Exercise objective: List every number that the text on cooling in refrigerated vehicles writes in digits, including the year, and state what each one refers to.
START Excerpt provided
A promising new technology designed to achieve efficiencies in cold transport vehicles is currently being developed as a cost-competitive alternative to standard air-conditioning. By making better use of waste heat, the project could help cut emissions and save businesses money.
Approximately 650 000 refrigerated road vehicles are currently in use in the EU, with the global refrigerated transportation market predicted to top EUR 5 billion by 2015. In order to meet demand, many refrigerated vehicles will have to be replaced or upgraded. Furthermore, in a globally competitive market, operational efficiencies must be made.
In this respect, fuel price increases remain a critical concern to cold transport companies. Some eight percent of fuel consumed by a refrigerated van or truck currently goes towards refrigeration. This is usually performed by energy-consuming compressor-driven Air Conditioning Systems (ACS).
The EU-funded HP-ACS project aims to address this through the development of an innovative Metal Hydride Cooling System (MHCS) based on hydrogen adsorption/desorption on solid beds. The system would work by exploiting the waste heat generated by the thermal engine.
Given that refrigerated vans and trucks can consume up to 100 000 litres of fuel a year, the development of the innovative sorption heat pump could save up to 8000 litres of fuel a year for each van.
END Excerpt provided
START Given material
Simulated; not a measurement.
{"formula": "CeB6", "space_group": "Pm-3m", "property": "relaxed structure and ground state", "method": {"name": "BEEF-vdW", "program": "VASP 6.6.1", "in_general": "The crystal is relaxed with density functional theory in VASP, a plane-wave PAW code, using BEEF-vdW, a nonlocal van der Waals functional that was trained on molecules, solids and surfaces, with spin. DFT starts from a learned potential's guess (PET-MAD or PET-OMat) where that lies near the starting structure, and from the starting structure too where the guess goes far. A few collinear magnetic orders are tried wherever a moment survives, and the relaxation keeps the starting symmetry unless such an order lowers it. All this is at 0 K, for perfectly ordered crystals, without zero-point energy, spin–orbit coupling or a Hubbard U. VASP gives the energies, forces and stresses, and our own optimiser moves the atoms and the cell, with the stress corrected for the finite cutoff."}, "notes": ["Ce's 4f electrons are in the valence. Functionals often place such levels poorly, and we haven't tested BEEF-vdW on them."], "structure": {"cell": {"a": 4.132}, "sites": [["Ce", "1a", 0, 0, 0], ["B", "6f", 0.1988, 0.5, 0.5]], "relaxed_in": "BEEF-vdW", "starting_structure": "a measured one from the Crystallography Open Database", "before_relaxation": {"space_group": "Pm-3m", "cell": {"a": 4.141}, "sites": [["Ce", "1a", 0, 0, 0], ["B", "6f", 0.2011, 0.5, 0.5]]}}, "values": {"volume_Å3_per_atom": 10.08, "density_g_per_cm3": 4.82, "formation_energy_eV_per_atom": -0.538, "band_gap_eV": 0.0, "magnetic_order": "antiferromagnetic", "net_spin_moment_μB_per_formula_unit": 0.0, "largest_atomic_spin_moment_μB": 0.97}, "measured": ["Measured at 298 K: a = 4.141 Å (Tanaka and Ōnuki, Acta Crystallographica B, 2002; COD 2103136). The relaxed volume is 0.7% smaller. In the measured cell, the relaxed fractional coordinates put every atom within 0.01 Å of its measured place."], "notes_on_the_results": {"notes": ["Relaxed CeB₆: space group Pm-3m, 7 atoms in the primitive cell, 10.08 Å³ per atom, 4.82 g/cm³", "Neighbours: Ce has 24 B at 3.04 Å. B has 5 B (1 at 1.64 and 4 at 1.76 Å) and 4 Ce at 3.04 Å.", "Formation energy: −0.538 eV per atom, from fcc Ce (space group Fm-3m) and α-rhombohedral B (space group R-3m).", "Magnetism: antiferromagnetic, with no net moment. Spins are opposed in 1/3 of the Ce–Ce pairs at 4.13 Å and in 2/3 at 5.84 Å. The spins form alternating (100) layers, 4.1 Å apart. The moments within atomic spheres, whose radii are about 0.4 of each atom's shortest bond and so grow with it, are Ce ±0.97 μB.", "This is the lowest state found from five collinear starts. On the structure relaxed from parallel spins, rougher runs with fewer k-points give the states these energies in meV per Ce, by the share of Ce–Ce pairs that are opposed: this order (1/3 at 4.12 Å), −29; 2/3 at 4.12 Å, −23; parallel (0.7 μB on Ce), 0; all at 4.12 Å, +12.1. With each relaxed and with the full k-points, this state lies 35 meV per Ce below parallel spins. The list leaves out the state without moments, which lies at +48.", "Band gap (BEEF-vdW): none, so it is a metal. The density of states at the Fermi level, averaged over about 0.1 eV, is 0.64 per eV per atom."]}, "run_times": {"this_calculation": ["VASP, BEEF-vdW single point, 9 runs: from 14 s (7 atoms, 54 k-points, spin-polarised, light settings) to 3.3 min (14 atoms, 384 k-points, spin-polarised) on 16 vCPUs, summing to 10 min.", "The learned potential PET-OMat, finite-difference Hessian to precondition DFT's relaxation, 4 runs: from 9 s (7 atoms) to 11 s (14 atoms) on 4 vCPUs (AMD EPYC), summing to 39 s.", "VASP, BEEF-vdW relaxation, 4 runs (spin-polarised, 3 steps): from 59 s (7 atoms, 256 k-points) to 6.4 min (14 atoms, 384 k-points) on 16 vCPUs, summing to 10 min.", "VASP, BEEF-vdW single point with band energies (14 atoms, 384 k-points, bands at 108 k-points, spin-polarised): 2.5 min on 16 vCPUs (Intel Xeon).", "Together these used 6.1 vCPU-hours."]}}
END Given material
Final answer:
The text writes five numbers in digits:
- 650 000 is the approximate number of refrigerated road vehicles currently in use in the EU.
- 5 (in "EUR 5 billion") is the amount in billions of euros that the global refrigerated transportation market is predicted to top.
- 2015 is the year by which the market is predicted to top that amount.
- 100 000 is the number of litres of fuel that refrigerated vans and trucks can consume at most in a year.
- 8000 is the maximum number of litres of fuel that the sorption heat pump could save each year for each van.